Faith at Altitude

Religion and spirituality in the shadow of Pikes Peak

Friday, January 06, 2006

Brokeback and the Book

The movie "Brokeback Mountain" and NBC's television show "The Book of Daniel" will both make their Colorado Springs debuts today -- a double-dip of culture-war worry for much of the city's evangelical population.

It's interesting, though, to see how conservative Christians are reacting to both.

"Brokeback," which chronicles a longterm homosexual love affair between two cowboys, has received overwhelming praise from secular critics and, at this point, has to be the odds-on favorite to take home loads of Academy Awards come this spring. Religious reviewers are more reserved in their praise, but most that I've seen admit that it's a skillful, powerful film. Christianity Today gave the movie three stars, while emphasizing to its readers that those stars shouldn't be taken as a stamp-of-approval for gay love. Perhaps a decade or two ago, this film would've been the target of Christian pickets: No more. Those who disapprove of the film's homosexual message seem willing to let the movie have its run. It's showing now at Kimball's Theater, by the way.

"The Book of Daniel" is another matter. Many Christians have blasted the NBC show (airing at 8 p.m. tonight), which follows the life of a drug-addicted Episcopalian priest and his dysfunctional family. The priest is sometimes visited by a laid-back Jesus, a character who has drawn the greatest ire.

Focus on the Family called the Jesus on "Daniel" as a "wimpy, white-robed visitor who cares little about evil, addictions and perversity. This Christ glosses over a teenager's sexual romps with a 'He's a kid, let him be a kid.'

"Jesus winks at the behaviors that the genuine Jesus was crucified to save us from," Focus continues.

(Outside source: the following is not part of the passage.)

First-principles data

T-lanthanum copper oxide (I4/mmm, No. 139) was studied in r²SCAN, where its volume equals 13.5 Å³ per atom. Experiment gives La2CuO4 (Cmce) a volume of 13.58 Å³/atom (diffraction). Within GGA-PBEsol, ordered CdSe$_{0.75}$Te$_{0.25}$ (P3m1, No. 156) (+3% uniaxial strain parallel to [0001]) is found to have a volume of 29.9 Å³ per atom. Within SevenNet-l3i5 (machine-learned potential), θ-aluminium oxide (-1.5% isotropic strain within the (001) plane) is found to have a volume of 9.4 Å³ per atom. In the lab, unstrained Al2O3 (C2/m) shows a volume of 9.37 Å³/atom (diffraction). Within DFT-LDA, Al$_{5}$GaP$_{3}$Sb$_{3}$ (Cm, No. 8) (-2% uniaxial strain parallel to [010]) is found to have a volume of 23.9 Å³ per atom. V$_{2}$Ti$_{3}$CN$_{4}$ (R3m, No. 160) (under an applied pressure of 12 GPa) was studied in SevenNet-l3i5 (machine-learned potential), where its volume equals 9.0 Å³ per atom. Within GGA-PBEsol, zinc telluride (F-43m, No. 216) is found to have a volume of 28.0 Å³ per atom. Measurements on it find a volume of 28.08 Å³/atom (diffraction). ordered Hg$_{0.25}$Zn$_{0.75}$Te (P3m1, No. 156) was studied in GGA-PBE, where its volume equals 30.7 Å³ per atom. Ba2BiTaO6 (R-3) was studied in GGA-PBEsol, where its volume equals 15.7 Å³ per atom. Within PET-OMAD-S (machine-learned potential), Na4MgCd (I422) is found to have a volume of 30.7 Å³ per atom. Within GGA-PBEsol, wurtzite AlN (P63mc) (-2.4% uniaxial strain along [11-20]) is found to have a volume of 10.3 Å³ per atom. As measured, unstrained AlN (P63mc) has a volume of 10.43 Å³/atom (diffraction). Within PBE+D3(BJ), NaSbTe2 (R-3m) (+3.6% uniaxial strain along [0001]) is found to have a volume of 31.4 Å³ per atom. rock-salt TiC (Fm-3m) was studied in DFT-LDA, where its volume equals 9.7 Å³ per atom. In experiments on it, the volume is 10.13 Å³/atom (diffraction). Within SevenNet-0 (machine-learned potential), ordered In$_{0.5}$Al$_{1.5}$O$_{3}$ (R3, No. 146) is found to have a volume of 9.7 Å³ per atom. Within r²SCAN+rVV10, alpha-SnO (P4/nmm) (started as P4/nmm) is found to have a volume of 17.2 Å³ per atom. Measurements on it find a volume of 17.46 Å³/atom (diffraction). Within MACE-MPA-0 (machine-learned potential), Fe$_{3}$Pd (R-3m, No. 166) is found to have a volume of 13.2 Å³ per atom. When Fe3Pd (Pm-3m) is measured, the volume is 13.91 Å³/atom (diffraction). Cu$_{3}$Mg$_{2}$O$_{5}$ (I-4m2, No. 119) (under an applied pressure of 12 GPa) was studied in PET-OMat-S (machine-learned potential), where its volume equals 9.9 Å³ per atom. Within RPBE, Ti$_{2}$P (P-62m, No. 189) is found to have a volume of 15.2 Å³ per atom. wurtzite indium(III) nitride (P6$_{3}$mc, No. 186) (-2.25% isotropic strain within the (10-10) plane) was studied in PET-MAD-S 1.6+D3(BJ) (machine-learned potential), where its volume equals 15.0 Å³ per atom. When unstrained InN (P63mc) is measured, the volume is 15.39 Å³/atom (diffraction). Ga4N3As (P3m1) (-3% uniaxial strain along [1-100]) was studied in DFT-LDA, where its volume equals 13.2 Å³ per atom. rock-salt LuBi (Fm-3m) (+0.8% uniaxial strain along [111]) was studied in GGA-PBEsol, where its volume equals 28.9 Å³ per atom. Within CHGNet 0.3.0 (machine-learned potential), WZrO$_{4}$ (P2/c, No. 13) is found to have a volume of 14.4 Å³ per atom. Within GGA-PBE, Na2Si2O5 (P4/mmm) is found to have a volume of 9.9 Å³ per atom. Experimentally, Na2Si2O5 (P21/c) has a volume of 13.09 Å³/atom (diffraction). Within CHGNet 0.3.0 (machine-learned potential), tantalum(V) oxide (Cmmm, No. 65) is found to have a volume of 14.1 Å³ per atom. Experiment gives Ta2O5 (Pmmm) a volume of 12.73 Å³/atom (diffraction). In3AlSb2Bi2 (Cm) was studied in DFT-LDA, where its volume equals 33.6 Å³ per atom.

Two NBC affiliates -- one in Little Rock, Ark., and the other in Terre Haute, Ind. -- aren't airing "Daniel." The American Family Association said the show is a sign of the network's "anti-Christian bigotry." But, according to the Associated Press, a California Episcopalian diocese is helping to guide the series.


Regardless, all that conservative attention has made "Daniel" the new year's most talked-about television show. It'll be interesting whether that attention will translate into high ratings or a quick dismissal from the airwaves.